[Rasch] Why Rasch?

Robert Hess Robert.Hess at ASU.edu
Wed Nov 9 04:43:39 EST 2011


To Anthony and all others:

I respect each and every rationale presented, but I must take myself back
over 30 years ago, when I was first introduced to the Rasch model (blame Joe
Ryan for this). It was the simplicity of being able to understand that one
could place person ability (or achievement) on the same scale as item
difficulty. Furthermore, the notion that item discrimination was constant on
all items and that it was difficulty only that separated persons provided
that all persons in the analysis received equal exposure to the learning
experience. Once these events took place then the real beauty of the model
took place: one could now predict the probability of a person with a given
ability level successfully answering an item at a given difficulty level. It
also meant that items were truly indeed "person free" and I could build item
pools readily.
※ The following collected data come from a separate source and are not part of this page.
Crystal record: Rb2Fe2O3F2 (C2/m)

The starting structure is that of K2Al2O3F2 (C2/m), with Al replaced by Fe, and K replaced by Rb.

Method
VASP relaxed the atoms and the lattice in PBE+U, with PBE PAW potentials (O, F, Fe_pv, Rb_sv), a 520 eV cutoff, Gaussian smearing of 0.05 eV, U = 5.3 eV on Fe d and 3×3×4 k-points along the computed cell's own vectors. r2SCAN was run once at that geometry, with no U, from the same starting spins. The spins are collinear and spin–orbit coupling is left out, so no moment has an orbital part. An atom's moment is the part within a sphere round it, so the atoms' moments needn't add up to the cell's. In a test, such moments on V to Ni lay typically 0.2 to 0.4 μB from measured ordered moments. In a test, a search of spin orders like the one below ended with antiparallel spins for three in four known antiferromagnets, and with parallel ones for seven in eight ferromagnets.

Computing times, on virtual CPUs of a shared server
Method | k-points | Work | Runs | Total CPU time
PBE+U (VASP) | 3×3×4 | 1 cell of 18 atoms, relaxed | 7 | 4.3 h
r2SCAN (VASP) | 3×3×4 | 1 cell of 18 atoms, fixed geometry | 1 | 1.9 h
A total includes any relaxation, mostly from another method's geometry, and further runs for band edges, spin states, other properties or references, whose cells and meshes can differ.

The PBE+U formation energy is against the pure elements, each relaxed by the same method but with no U on Fe. It includes the fitted corrections of Wang et al. (2021) that the Materials Project uses: −0.687 eV for each O, −0.462 eV for each F and −2.256 eV for each Fe. In a test on known compounds, such values lay typically 0.05 eV per atom from measured enthalpies, and over 0.18 in one case of ten. It doesn't show whether the crystal is stable against other compounds.

Structure
The crystal is monoclinic (C2/m). Its 18-atom cell in JSON:
{"lattice_angstrom": [[5.9845, -4.4007, -0.0297], [5.9845, 4.4007, -0.0297], [-0.175, 0.0, 6.6464]], "species": ["O", "O", "O", "O", "O", "O", "F", "F", "F", "F", "Fe", "Fe", "Fe", "Fe", "Rb", "Rb", "Rb", "Rb"], "fractional": [[0.5, 0.0, 0.0], [0.875, 0.875, 0.7622], [0.2624, 0.7376, 0.0], [0.0, 0.5, 0.0], [0.7376, 0.2624, 0.0], [0.125, 0.125, 0.2378], [0.4525, 0.8108, 0.3895], [0.1892, 0.5475, 0.6105], [0.8108, 0.4525, 0.3895], [0.5475, 0.1892, 0.6105], [0.3275, 0.9246, 0.1463], [0.0754, 0.6725, 0.8537], [0.9246, 0.3275, 0.1463], [0.6725, 0.0754, 0.8537], [0.8357, 0.8357, 0.3387], [0.5961, 0.5961, 0.7385], [0.4039, 0.4039, 0.2615], [0.1643, 0.1643, 0.6613]]}

Spin moments in μB, in the same order of atoms:
PBE+U: 0.00 −0.27 0.00 0.00 0.00 0.27 0.09 −0.09 0.09 −0.09 4.18 −4.18 4.18 −4.18 0.00 0.00 0.00 0.00
r2SCAN: 0.00 −0.35 0.00 0.00 0.00 0.35 0.11 −0.11 0.11 −0.11 3.93 −3.93 3.93 −3.93 0.00 0.00 0.00 0.00

Results
Net spin moment of the 18-atom cell: PBE+U gives 0.00 μB, r2SCAN gives 0.00 μB
Formation energy: PBE+U gives −2.177 eV/atom
Volume: PBE+U gives 19.45 Å³ per atom

In PBE+U the state given has antiparallel spins that cancel, and a gap at the computed k-points. Its spins started with sizes of 5 μB on Fe. The crystal was first relaxed from a start with parallel spins, and two other patterns of signs were then tried at that geometry. The lower lay 173 meV per atom of Fe below the first state, so it was relaxed in its turn and is the one given. The first had parallel spins, with a net moment of 20.00 μB for this cell. An order that wasn't tried may lie lower. The relaxation kept the symmetry of the atoms and their starting spins. Any distortions of under 0.02 Å were then averaged out.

It also meant that I must develop with greater care the items
that I used in my tests. Why? Because unlike the other models, I didn't
choose a model to fit my items, I had to choose items that fit my model.

In the early 1990s, the introduction of the many-faceted Rasch model only
increased my ability to further explore the factors influencing student
achievement.

Okay, I know for many I have been preaching to the choir.

 

Bob Hess

Prof. Emeritus of Measurement and Evaluation.